New Trends in Corpora and Language Learning provides exactly what you would expect from the title: a comprehensive update on current issues within the rapidly-growing field of corpus use in language learning and teaching. Originating from research first reported at the 2008 Teaching and Language Corpora (TaLC) conference held in Lisbon, the 15 chapters are shared across three parts: ‘corpora with language learners: use’, ‘corpora for language learners: tools’, and ‘corpora by language learners: learner language’ (my emphasis). The diversity of the studies in the book presents something for every reader - whether you are an experienced language teacher but novice user of corpora, a corpus linguist who is unfamiliar with language teaching, or perhaps a corpus software developer who wishes to learn about current concerns in language learning.

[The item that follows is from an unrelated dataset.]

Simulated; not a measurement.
{"formula": "Ni2SiO4", "space_group": "Fd-3m", "property": "relaxed structure and ground state", "method": {"name": "HSEsol", "program": "dft", "in_general": "The crystal is relaxed with density functional theory in a plane-wave PAW code, using HSEsol, a hybrid of PBEsol with a quarter of exact exchange at short range, with spin. DFT starts from a learned potential's guess (PET-MAD or PET-OMat) where that lies near the starting structure, and from the starting structure too where the guess goes far. A few collinear magnetic orders are tried wherever a moment survives, and the relaxation keeps the starting symmetry unless such an order lowers it. All this is at 0 K, for perfectly ordered crystals, without zero-point energy, spin–orbit coupling, a Hubbard U or long-range dispersion forces. Here r²SCAN relaxes each crystal first and searches its magnetic orders. HSEsol then relaxes it again on a coarser k-mesh, and its energy is corrected to the usual mesh by the change that r²SCAN shows between the two. In HSE06, where we tested it, that leaves an error of about 2 meV per atom in an insulator, and up to 20 in a metal. Where both functionals give a crystal no moments and a gap of over 0.15 eV, and r²SCAN shows that the coarser mesh displaces its structure, that is corrected in the same way.", "caveats": ["Elemental Ni's magnetic order and energy are in doubt, since its d orbitals have several states. In our tests in HSE06, a ferromagnet of lower symmetry lay 0.05 eV per atom below the cubic one that was compared.", "HSEsol keeps HSE06's screening length, which HSE06's authors chose partly by its agreement with 13 solids' measured band gaps, and this crystal may have been among them."]}, "notes": ["Elemental Ni's magnetic order and energy are in doubt, since its d orbitals have several states. In our tests in HSE06, a ferromagnet of lower symmetry lay 0.05 eV per atom below the cubic one that was compared."], "structure": {"origin_choice": 2, "cell": {"a": 7.974}, "sites": [["Ni", "16c", 0, 0, 0], ["Si", "8b", 0.375, 0.375, 0.375], ["O", "32e", 0.2557, 0.2557, 0.2557]], "relaxed_in": "HSEsol", "starting_structure": "a measured one from the Crystallography Open Database", "before_relaxation": {"space_group": "Fd-3m", "origin_choice": 2, "cell": {"a": 8.045}, "sites": [["Ni", "16c", 0, 0, 0], ["Si", "8b", 0.375, 0.375, 0.375], ["O", "32e", 0.2561, 0.2561, 0.2561]]}}, "values": {"volume_Å3_per_atom": 9.06, "density_g_per_cm3": 5.49, "formation_energy_eV_per_atom": -2.145, "band_gap_eV": 4.79, "least_direct_gap_eV": 4.83, "magnetic_order": "antiferromagnetic", "net_spin_moment_μB_per_formula_unit": 0.0, "largest_atomic_spin_moment_μB": 1.7}, "measured": ["Measured at 293 K: a = 8.045 Å (Yamanaka, Physics and Chemistry of Minerals, 1986; COD 9005817). That crystal was made under high pressure. The relaxed volume is 2.6% smaller. In the measured cell, the relaxed fractional coordinates put every atom within 0.01 Å of its measured place."], "notes_on_the_results": {"notes": ["Relaxed Ni₂SiO₄: space group Fd-3m, 14 atoms in the primitive cell, 9.06 Å³ per atom, 5.49 g/cm³", "Neighbours: Ni has 6 O at 2.04 Å [NiO₆ octahedron]. Si has 4 O at 1.65 Å [SiO₄ tetrahedron]. O has 1 Si at 1.65 Å and 3 Ni at 2.04 Å. The shortest Ni–Ni distance is 2.82 Å, Ni–Si 3.31 Å and Si–Si 3.45 Å.", "Formation energy: −2.145 eV per atom, from ferromagnetic fcc Ni (space group Fm-3m), Si (space group Fd-3m) and O₂ molecules.", "Magnetism: antiferromagnetic, with no net moment. Spins are opposed in 1/3 of the Ni–Ni pairs at 2.82 Å. The spins form (100) layers 2.0 Å apart, two up and two down. The moments within atomic spheres, whose radii are about 0.4 of each atom's shortest bond and so grow with it, are Ni ±1.70; O ±0.11 and ±0.04 μB. r²SCAN searched the magnetic orders from seven collinear starts, and its best with opposed spins was then relaxed in HSEsol, as were parallel spins. In HSEsol it lies 1.8 meV per Ni below them. In r²SCAN itself, the best order with opposed spins lies 3.6 meV per Ni below parallel spins.", "r²SCAN had relaxed the crystal to 9.28 Å³ per atom.", "Band gap (HSEsol): 4.79 eV, indirect. The least direct gap is 4.83 eV. That is in the zone of the magnetic cell, which is twice as large as the crystal's primitive cell and folds its bands. On this structure r²SCAN's gap is 2.66 eV, and its least direct gap is 2.69 eV."]}, "run_times": {"this_calculation": ["r²SCAN single point, 14 runs: from 3 s (14 atoms, 4×4×4 k-mesh, light settings) to 96 s (28 atoms, 216 k-points, spin-polarised) on 4 vCPUs, summing to 3.5 min.", "r²SCAN single point (28 atoms, 150 k-points, spin-polarised): 16 s on 16 vCPUs (Intel Xeon).", "r²SCAN relaxation, 2 runs (spin-polarised, 4 steps): 9 s (14 atoms, 4×4×4 k-mesh) and 44 s (28 atoms, 216 k-points) on 4 vCPUs.", "HSEsol single point, 5 runs (spin-polarised): from 27 s (14 atoms, 4×4×4 k-mesh) to 5.0 min (28 atoms, 32 k-points) on 16 vCPUs (AMD EPYC), summing to 11 min.", "PBEsol+U single point, 2 runs (spin-polarised): 6 s (14 atoms, 3×3×3 k-mesh) and 21 s (28 atoms, 18 k-points) on 4 vCPUs (Intel Xeon Platinum 8259CL).", "HSEsol relaxation, 2 runs (spin-polarised): 2.5 min (14 atoms, 4×4×4 k-mesh, 4 steps) and 11 min (28 atoms, 32 k-points, 5 steps) on 16 vCPUs.", "r²SCAN single point with band energies, 2 runs (28 atoms, 150 k-points, spin-polarised): 34 s (bands at 49 k-points) and 38 s (bands at 8 k-points) on 16 vCPUs (Intel Xeon).", "Together these used 7.4 vCPU-hours."]}}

[T]he second book considered in this review takes the popular corpus linguistic technique of keyword analysis as its focus. A ‘keyword’ is ‘an ordinary word which happens to be key in a particular text’ (Scott and Tribble, 2006: 78); keyness is established by the frequency of a word (or ‘cluster’ comprising two or more contiguous words) in one corpus with the frequency of the same item in a larger ‘reference corpus’. Scott and Tribble (2006: 56) memorably describe keyness as ‘[w]hat the text ‘boils down to’...once we have steamed off the verbiage, the adornment, the blah blah blah’, though this assumes a text-based notion of relevance when perhaps the broader environment of the discourse which the texts appear in should also be considered. The first few chapters in Keyness in Texts expand further on the nature of keyness and what it can reveal.